Retry for corrupted deb downloads
Currently, when a deb becomes corrupted during download from apt, dpkg errors upon trying to configure it. During distribution upgrade, this means that around 20 errors might pop up because that package being corrupted causes dependency hell, and then the upgrade dies. When a deb is corrupted on download and cannot be configured, there should be a way for dpkg and apt to communicate so that dpkg tells apt "that didn't work, get a new one." Apt would then re-download the deb and send it back to dpkg to configure,. It shouldn't be corrupted the second time.Technically, it could be, so maybe have to do up to 3 tries so that if it's actually a problem with the deb on the server it doesn't infinitely loop, but if it corrupts more than once it has a good chance of recovering.

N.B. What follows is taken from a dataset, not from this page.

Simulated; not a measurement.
{"formula": "Zr2RhZn3", "space_group": "R-3m", "property": "relaxed structure and formation energy", "method": {"name": "r²SCAN", "program": "dft", "known_error": "On alloys and other crystals with few anions or none in our tests, it missed measured formation enthalpies by 0.05 eV per atom and volumes by 1.5% on average. Its competing phases and elements may have used any of our builds. Put on one zero, their energies agreed within 0.13 meV per atom in nine of ten, but about one magnetic run in fifty ended in another state."}, "notes": ["A learned potential took the relaxation's first steps, and DFT finished it. No distortion of lower symmetry was looked for, except any that an order of spins or orbitals brings, so the crystal may be unstable against one.", "The hull is built from a list of measured and predicted phases of these elements, in the same method. Most of those were relaxed by a learned potential and then loosely by DFT, which in a few left the potential's cell as it was.", "In our tests the cohesive energies of 22 transition metals missed by 0.4 eV per atom on average, and a compound carries its elements' errors in proportion.", "The states at the Fermi level are averaged over about 0.1 eV.", "The formation energy is relative to ω-Zr (lower in r²SCAN than its usual form), fcc Rh and hcp Zn.", "Our list of phases has no other structure of this formula, so none was compared.", "r²SCAN can give a metal moments that are too large, or that the real one lacks, and can choose the wrong order."], "values": {"formation_energy_eV_per_atom": -0.461, "energy_above_hull_meV_per_atom": 94, "cohesive_energy_eV_per_atom": 4.0, "band_gap_eV": 0.0, "states_at_fermi_level_per_eV_per_atom": 0.82, "unenhanced_sommerfeld_coefficient_mJ_per_K2_per_mol_of_atoms": 1.93, "density_g_per_cm3": 8.14, "volume_Å3_per_atom": 16.37, "magnetic_order": "ferromagnetic", "kind_of_order_is_decided_in_this_method": true, "net_moment_μB_per_formula_unit": 1.46, "dimensions_of_bonding": 3, "is_polar": false, "nearest_neighbours_Å": {"Zn–Zn": 2.58, "Rh–Zn": 2.6, "Zr–Rh": 3.02}, "neighbours": {"Zr": "3 Rh at 3.02 Å, 9 Zn (6 at 3.04 and 3 at 3.05 Å) and 4 Zr (3 at 3.15 and 1 at 3.23 Å)", "Rh": "6 Zn at 2.60 Å and 6 Zr at 3.02 Å [icosahedron]", "Zn": "4 Zn at 2.58 Å, 2 Rh at 2.60 Å and 6 Zr (4 at 3.04 and 2 at 3.05 Å) [icosahedron]"}, "lowest_mixture_of_other_formulas": [{"formula": "ZrZn2", "space_group": "Fd-3m", "share_of_atoms": 0.5, "formation_energy_eV_per_atom": -0.374, "structure_is_from": "the Materials Project"}, {"formula": "ZrRhZn", "space_group": "Cmcm", "share_of_atoms": 0.5, "formation_energy_eV_per_atom": -0.735, "structure_is_from": "Alexandria"}], "energy_above_that_mixture_meV_per_atom": 94}, "structure": {"cell": {"a": 5.15, "c": 12.825}, "sites": [["Zr", "6c", 0, 0, 0.3742], ["Rh", "3a", 0, 0, 0], ["Zn", "9d", 0.5, 0, 0.5]], "relaxed_in": "r²SCAN", "before_relaxation": {"source": "a calculated one from the Alexandria database", "space_group": "R-3m", "cell": {"a": 5.198, "c": 12.854}, "sites": [["Zr", "6c", 0, 0, 0.3729], ["Rh", "3a", 0, 0, 0], ["Zn", "9d", 0.5, 0, 0.5]]}}, "run_times": {"relaxation_and_ground_state": ["The learned potential PET-MAD, first guess at the structure, which DFT may not use (6 atoms): 11 s on 4 vCPUs (AMD EPYC).", "r²SCAN single point, 6 runs: from 6 s (6 atoms, 98 k-points, spin-polarised) to 41 s (12 atoms, 256 k-points, spin-polarised, light settings) on 4 vCPUs (Intel Xeon), summing to 1.8 min.", "r²SCAN single point, 4 runs (spin-polarised): from 7 s (12 atoms, 512 k-points) to 42 s (24 atoms, 112 k-points, light settings) on 16 vCPUs, summing to 92 s.", "r²SCAN relaxation (6 atoms, 432 k-points, spin-polarised, 5 steps): 8 s on 16 vCPUs (Intel Xeon).", "r²SCAN single point, 2 runs (spin-polarised, light settings): 49 s (6 atoms, 448 k-points) and 69 s (12 atoms, 256 k-points) on 4 vCPUs (Intel Xeon).", "r²SCAN single point, 2 runs (12 atoms, spin-polarised, light settings): 30 s (256 k-points) and 32 s (224 k-points) on 16 vCPUs (Intel Xeon).", "r²SCAN single point with band energies (6 atoms, 1,024 k-points, bands at 247 k-points, spin-polarised): 9 s on 16 vCPUs (AMD EPYC).", "Together these used 62 vCPU-minutes."]}}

This would avoid situations like the one I encountered where around 30 packages were not upgraded and I had to try to configure them one at a time tracing their dependencies back to the corrupted one.
Blueprint information
- Status:
- Not started
- Approver:
- None
- Priority:
- Undefined
- Drafter:
- None
- Direction:
- Needs approval
- Assignee:
- None
- Definition:
- New
- Series goal:
- None
- Implementation:
- Unknown
- Milestone target:
- None
- Started by
- Completed by
Whiteboard
some things to consider:
* Kernel and openoffice are each tens of MBs
* Much of the world is on dialup, or very expensive broadband.
redownloading openoffice (~30mb?) 3 times can be 1/5th of a persons monthly download cap.